Science

A View of the Space Age From the Classical World

We’ll never know who was the first human to look up at the stars speckling the night sky and see opportunity. Someone was the first to imagine stories playing out in the heavens above and to start naming the glimmering lights for gods and animals and heroes. Perhaps even before that, humans noticed they could navigate using the stars, and mark the passing of the seasons by the lights’ shifting positions. And one day, someone looked up at the cosmos and said, “I want to go there.”

In December, astronomer and astrophysicist Gianluca Masi captured an image of the International Space Station (ISS) passing directly over Rome’s Colosseum, noting in a statement that he saw it as a “bridge between past and future.” And that it is. The ISS, more than 250 miles above Earth’s surface, appears as a bright chord across the circular opening of an amphitheater built nearly 2,000 years ago.

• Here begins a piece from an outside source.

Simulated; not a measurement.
{"formula": "W6PCl17", "space_group": "C2", "property": "electric field gradients and quadrupole couplings", "method": {"name": "r²SCAN+U+rVV10 (U = 3 eV on W)", "program": "dft", "known_error": "In our tests on 74 crystals, none a known magnet or with a U, 83 quadrupole couplings lay typically 10% from the measured ones, but small ones can be far off, and in four salts with nearly degenerate d orbitals Fe's Mössbauer splittings were mostly 1.6 to 3 times too large."}, "notes": ["The gradients are for atoms at rest. Vzz is the tensor's principal value of largest size. A coupling is the size of eQVzz/h, for the isotope's tabulated quadrupole moment Q (Stone, IAEA, INDC(NDS)-0833, 2021). A site's number counts its element's sites in the structure's order.", "Spin–orbit coupling is left out, which can move the gradients at and beside W. In our tests it moved some heavy elements' by next to nothing, and Bi's in Bi₂Se₃ by over half.", "We haven't compared a gradient at W1, W2 and W3 with measurement, so the known error doesn't cover it.", "The gradients are those of the magnetic state, whose order, uneven filling of the orbitals or slight distortion can give a site a gradient or an asymmetry that the structure's symmetry forbids. Where it makes a site's atoms differ, the largest is given. An NQR line leaves out the hyperfine field of that order, which would split it.", "The remaining notes are on the crystal's structure and ground state.", "The crystal's structure is within 0.1 Å of space group Imm2.", "The magnetic orders were compared without spin–orbit coupling, which is strong on W, and can change which is lowest.", "r²SCAN+U+rVV10 can choose the wrong magnetic order, or give one to a crystal that really has none.", "With a U, an order of the d orbitals can distort a crystal far more than it really does."], "caution": "Some of these results are doubtful; see the notes after them.", "structure": {"cell": {"a": 17.694, "b": 9.91, "c": 7.013, "beta": 113.08}, "sites": [["W", "4c", 0.0003, 0, 0.2308], ["W", "4c", 0.0871, 0.4127, 0.088], ["W", "4c", 0.1509, 0.1382, 0.1486], ["P", "2a", 0, 0.1921, 0], ["Cl", "2a", 0, 0.816, 0], ["Cl", "2b", 0, 0.1617, 0.5], ["Cl", "2b", 0, 0.8321, 0.5], ["Cl", "4c", 0.0005, 0.5162, 0.7531], ["Cl", "4c", 0.1477, 0.9683, 0.3961], ["Cl", "4c", 0.1479, 0.9699, 0.8978], ["Cl", "4c", 0.1682, 0.3054, 0.42], ["Cl", "4c", 0.1684, 0.3078, 0.9147], ["Cl", "4c", 0.1726, 0.6023, 0.1712], ["Cl", "4c", 0.2075, 0.6198, 0.7059]], "relaxed_in": "r²SCAN+U+rVV10 (U = 3 eV on W)", "starting_structure": "a calculated one from the Materials Project"}, "values": {"sites": {"W1": {"Vzz_1e21_V_per_m2": -5.11, "asymmetry": 0.45}, "W2": {"Vzz_1e21_V_per_m2": -12.3, "asymmetry": 0.26}, "W3": {"Vzz_1e21_V_per_m2": -15.1, "asymmetry": 0.85}, "P": {"Vzz_1e21_V_per_m2": 1.65, "asymmetry": 0.47}, "Cl1": {"Vzz_1e21_V_per_m2": -16.2, "asymmetry": 0.03, "Vzz_axis": "at 90° to its shortest bond (to W)", "isotope": "35Cl", "quadrupole_coupling_size_MHz": 32.0, "highest_NQR_line_MHz": 16.0}, "Cl2": {"Vzz_1e21_V_per_m2": -13.9, "asymmetry": 0.65, "Vzz_axis": "at 90° to its shortest bond (to W)", "isotope": "35Cl", "quadrupole_coupling_size_MHz": 27.5, "highest_NQR_line_MHz": 14.7}, "Cl3": {"Vzz_1e21_V_per_m2": -13.8, "asymmetry": 0.52, "Vzz_axis": "at 90° to its shortest bond (to W)", "isotope": "35Cl", "quadrupole_coupling_size_MHz": 27.3, "highest_NQR_line_MHz": 14.3}, "Cl4": {"Vzz_1e21_V_per_m2": -13.6, "asymmetry": 0.5, "Vzz_axis": "at 89° to its shortest bond (to W)", "isotope": "35Cl", "quadrupole_coupling_size_MHz": 27.0, "highest_NQR_line_MHz": 14.0}, "Cl5": {"Vzz_1e21_V_per_m2": -15.3, "asymmetry": 0.05, "Vzz_axis": "at 88° to its shortest bond (to W)", "isotope": "35Cl", "quadrupole_coupling_size_MHz": 30.2, "highest_NQR_line_MHz": 15.1}, "Cl6": {"Vzz_1e21_V_per_m2": -16.0, "asymmetry": 0.09, "Vzz_axis": "at 89° to its shortest bond (to W)", "isotope": "35Cl", "quadrupole_coupling_size_MHz": 31.6, "highest_NQR_line_MHz": 15.8}, "Cl7": {"Vzz_1e21_V_per_m2": -14.3, "asymmetry": 0.46, "Vzz_axis": "at 89° to its shortest bond (to W)", "isotope": "35Cl", "quadrupole_coupling_size_MHz": 28.2, "highest_NQR_line_MHz": 14.6}, "Cl8": {"Vzz_1e21_V_per_m2": -14.6, "asymmetry": 0.44, "Vzz_axis": "at 88° to its shortest bond (to W)", "isotope": "35Cl", "quadrupole_coupling_size_MHz": 28.8, "highest_NQR_line_MHz": 14.9}, "Cl9": {"Vzz_1e21_V_per_m2": 14.4, "asymmetry": 0.21, "Vzz_axis": "towards a neighbouring W", "isotope": "35Cl", "quadrupole_coupling_size_MHz": 28.5, "highest_NQR_line_MHz": 14.4}, "Cl10": {"Vzz_1e21_V_per_m2": 14.9, "asymmetry": 0.43, "Vzz_axis": "towards a neighbouring W", "isotope": "35Cl", "quadrupole_coupling_size_MHz": 29.4, "highest_NQR_line_MHz": 15.1}}}, "ground_state": {"method": "r²SCAN+U+rVV10", "program": "dft", "energy_above_hull_meV_per_atom": 137, "magnetic_order": "antiferromagnetic"}, "notes_on_the_results": {"notes": ["By Löwdin's projections, Cl1's p orbital along the axis of Vzz holds 1.93 electrons, and the two across it 1.69 each on average; Cl5's p orbital along the axis of Vzz holds 1.92 electrons, and the two across it 1.68 each on average; Cl6's p orbital along the axis of Vzz holds 1.92 electrons, and the two across it 1.67 each on average. These counts move charge from anions to cations, so they compare only between sites with like neighbours, and to about 0.03 electron. In our tests such counts followed large changes of a gradient, but not always those of about 10%.", "Where the asymmetry is near 1, Vzz's sign and axis say little.", "The remaining notes are on the crystal's structure and ground state.", "The crystal's relaxation began in space group Imm2 with 24 atoms in the primitive cell, and didn't keep that symmetry.", "The lowest calculated mixture of competing phases rests on the fitted energy of W, with which that metal's compounds are usually off by 0.1 eV for each of its atoms, and seldom by over 0.3. Alloys and other metal-rich compounds of W are left out in r²SCAN+U+rVV10, and one of them might lower the mixture.", "The electrons with a U may settle in several states, and this is the lowest that a search found in this cell.", "The gap in r²SCAN+U+rVV10 may be too narrow, but a U on Mo or W can also open a gap in a crystal that is really a metal.", "A U works against bonds between atoms of Mo or W, and favours moments in their place: in our tests with r²SCAN, it removed the pairs of MoO₂'s measured structure, and took the real La₂Mo₂O₇ from 9 to 67 meV per atom above the hull. Here such atoms have moments and lie near enough to bond, so those moments, the structure and any gap may be false, and the crystal may seem more stable than it is."]}, "run_times": {"this_property": ["r²SCAN+U+rVV10 single point with electric field gradients (48 atoms, 48 k-points, spin-polarised): 5.8 min on 16 vCPUs (AMD EPYC).", "r²SCAN+U+rVV10 single point (48 atoms, 48 k-points, spin-polarised): 6.5 min on 16 vCPUs (AMD EPYC).", "Together these used 3.3 vCPU-hours."]}}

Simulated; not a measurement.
{"property": "migration barrier of a dopant or an impurity", "host": "Ir", "host_structure": "fcc", "guest": "Mg", "defect": "Mg on a site of Ir, paired with a vacancy of Ir", "definition": "The highest point of the lowest path that was found on which the guest can travel without end in at least one direction, counted from the defect's lowest form (a form is a relaxed local minimum). As for diffusion in equilibrium, the path needn't pass through that form, though a guest that starts there has to get out of it first. Only paths on which the vacancy stays within 3.9 Å of the guest's site count, so the path has any way that the vacancy needs round the guest as well as their exchange. It leaves out the energy to form the vacancy.", "method": "Plane-wave PAW DFT in our DFT code, on the host's r²SCAN lattice, with the supercell fixed and all atoms free. Forms were relaxed from many starts and joined by climbing-image elastic bands, in r²SCAN at 420 eV, in 108 sites with 2×2×2 k-points. In all it took 7 relaxations and 9 bands in r²SCAN. r²SCAN's barrier is from single points on the deciding structures, at 520 eV with 4×4×4 k-points. It has no spin polarisation. There is no zero-point, thermal, spin–orbit or added dispersion term.", "known_errors": "r²SCAN missed 10 measured activation energies of solutes in Cu and Al by 0.23 eV on average (at worst 0.56 too low). No other host was checked. The search can miss a lower form or path. A second one, with other random starts and twice the effort, moved 3 of 97 barriers by over 0.1 eV. VASP, on the same structures, came within 0.02 eV of 18 r²SCAN barriers of closed-shell defects in hosts with a gap, on average, and 0.11 at worst.", "migration_barrier_eV": {"r2SCAN": 2.68}, "r2SCAN_barrier_is_for_travel": "in all three dimensions", "highest_hop_in_which_the_guest_moves": {"top_over_the_lowest_form_eV": {"r2SCAN": 0.8}, "top_over_its_own_lower_end_in_r2SCAN_as_relaxed_eV": 0.82}, "diffusion_by_thermal_vacancies": {"about": "The activation energy is the formation energy, less the binding (positive if they attract), plus the migration barrier, all in r²SCAN.", "r2SCAN_vacancy_formation_eV": 1.58, "r2SCAN_binding_of_the_lowest_pair_eV": -0.09, "r2SCAN_activation_energy_eV": 4.35}, "directions": {"about": "These are r²SCAN's as relaxed, and those by extent count from form A. Directions and planes are in the conventional cell, and stand for their equivalents, which together may span more dimensions than one path does. All but the lowest had a lighter search, and so are upper bounds.", "r2SCAN_barriers_by_extent_of_travel_eV": {"in all three dimensions": 2.77}}, "path": {"about": "Structures and energies here are r²SCAN's as relaxed, before the final single points, and energies count from form A. A letter stands for all of a form's copies by symmetry, and a hop may be taken either way. Up to five of the lowest forms are listed, with those on the path. Other atoms than those named may lie well off their sites.", "forms": {"A": {"r2SCAN_energy_eV": 0.0, "is": "Mg on a site of Ir, with a site of Ir empty 2.7 Å from its own. Nearest to the guest are 11 Ir at 2.68 to 2.86 Å."}, "B": {"r2SCAN_energy_eV": 0.21, "is": "Mg on a site of Ir, with a site of Ir empty 3.8 Å from its own. Nearest to the guest are 12 Ir at 2.72 to 2.74 Å."}}, "hops": [{"hop": 1, "between": ["A", "B"], "largest_moves": "Ir by 2.6 Å", "r2SCAN_energies_along_it_eV": [0.0, 0.48, 2.11, 2.77, 2.42, 1.47, 0.7, 0.21], "is_the_highest": true}, {"hop": 2, "between": ["A", "A"], "largest_moves": "Mg by 2.4 Å", "r2SCAN_energies_along_it_eV": [0.0, 0.21, 0.66, 0.82, 0.64, 0.21, 0.0]}], "a_sequence_of_hops_that_repeats": [1, 1, 2], "at_the_highest_saddle": "Nearest to the guest are 12 Ir at 2.70 to 2.96 Å."}, "r2SCAN_as_relaxed_by_sites_in_the_supercell_eV": {"108": 2.77}, "structures": {"about": "The cells are the host's r²SCAN ones. The atoms are those within 4.5 Å of the guest, in Å from it, as r²SCAN relaxed them. The saddle needn't lie beside the lowest form.", "space_group": "Fm-3m (225)", "conventional_cell_ang": [[3.844, 0.0, 0.0], [0.0, 3.844, 0.0], [0.0, 0.0, 3.844]], "supercell_ang": [[0.0, 0.0, 11.533], [11.533, 0.0, 0.0], [0.0, 11.533, 0.0]], "lowest_form": ["Mg 0.00 0.00 0.00", "Ir 1.83 -0.10 1.96", "Ir 1.83 -0.10 -1.96", "Ir -0.10 1.83 1.96", "Ir -0.10 1.83 -1.96", "Ir 1.82 -2.02 0.00", "Ir -2.02 1.82 0.00", "Ir -0.11 -2.03 1.92", "Ir -0.11 -2.03 -1.92", "Ir -2.03 -0.11 -1.92", "Ir -2.03 -0.11 1.92", "Ir -2.03 -2.02 0.00", "Ir 3.68 -0.08 0.00", "Ir -0.08 3.68 0.00", "Ir -0.11 -0.11 3.83", "Ir -0.11 -0.11 -3.83", "Ir -0.11 -3.94 0.00", "Ir -3.94 -0.11 0.00"], "highest_saddle": ["Mg 0.00 0.00 0.00", "Ir -0.08 1.86 -1.96", "Ir -0.08 1.86 1.96", "Ir 1.90 -1.94 0.00", "Ir -2.00 1.85 0.00", "Ir 1.83 -0.11 -2.04", "Ir 1.83 -0.11 2.04", "Ir -0.08 -2.00 -1.92", "Ir -0.08 -2.00 1.92", "Ir -2.02 -0.09 -1.92", "Ir -2.02 -0.09 1.92", "Ir -2.00 -2.02 0.00", "Ir 2.80 0.96 0.00", "Ir -0.07 3.71 0.00", "Ir -0.10 -0.09 -3.84", "Ir -0.10 -0.09 3.84", "Ir -0.08 -3.90 0.00", "Ir -3.94 -0.09 0.00"]}, "warnings_in_any_run_including_those_set_aside": {"cutoff_below_recommended": "The cutoff of 420 eV is below the recommended 500 eV."}, "run_times": ["a stretch of the search, which is many r²SCAN relaxations and elastic bands, in our DFT code, 2 runs (107 atoms): 1,268 to 6,476 s each on 16 vCPUs (AMD EPYC).", "r²SCAN single point, at the higher cutoff and on the finer mesh, in our DFT code, 5 runs (107 atoms): 369 to 449 s each on 16 vCPUs (AMD EPYC).", "r²SCAN relaxation and single point of a cell without the pair, in our DFT code, 3 runs (107 to 108 atoms): 378 to 623 s each on 16 vCPUs (AMD EPYC)."]}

The Colosseum has stood in the heart of Rome for almost 2,000 years. The International Space Station has flown overhead for more than 20.
The Colosseum has stood in the heart of Rome for almost 2,000 years. The International Space Station has flown overhead for more than 20. Nico De Pasquale Photography/Getty Images

But we see something else as well in the image: an inherent need to explore, and a capacity for wonder, coming full circle. Our world has always been in motion, constantly changing and presenting fresh challenges. Yet humans have always managed to adapt, and to discover and embrace things that wow us.

Masi, founder and director of the Virtual Telescope Project, collaborated with Parco archeologico del Colosseo, which manages and conserves the Colosseum and other monuments, to access the site at just the right time to create the image. Masi called the event a “once-in-a-lifetime” opportunity, but we’re betting there will be many more chances to find wonder and delight. It’s in our nature.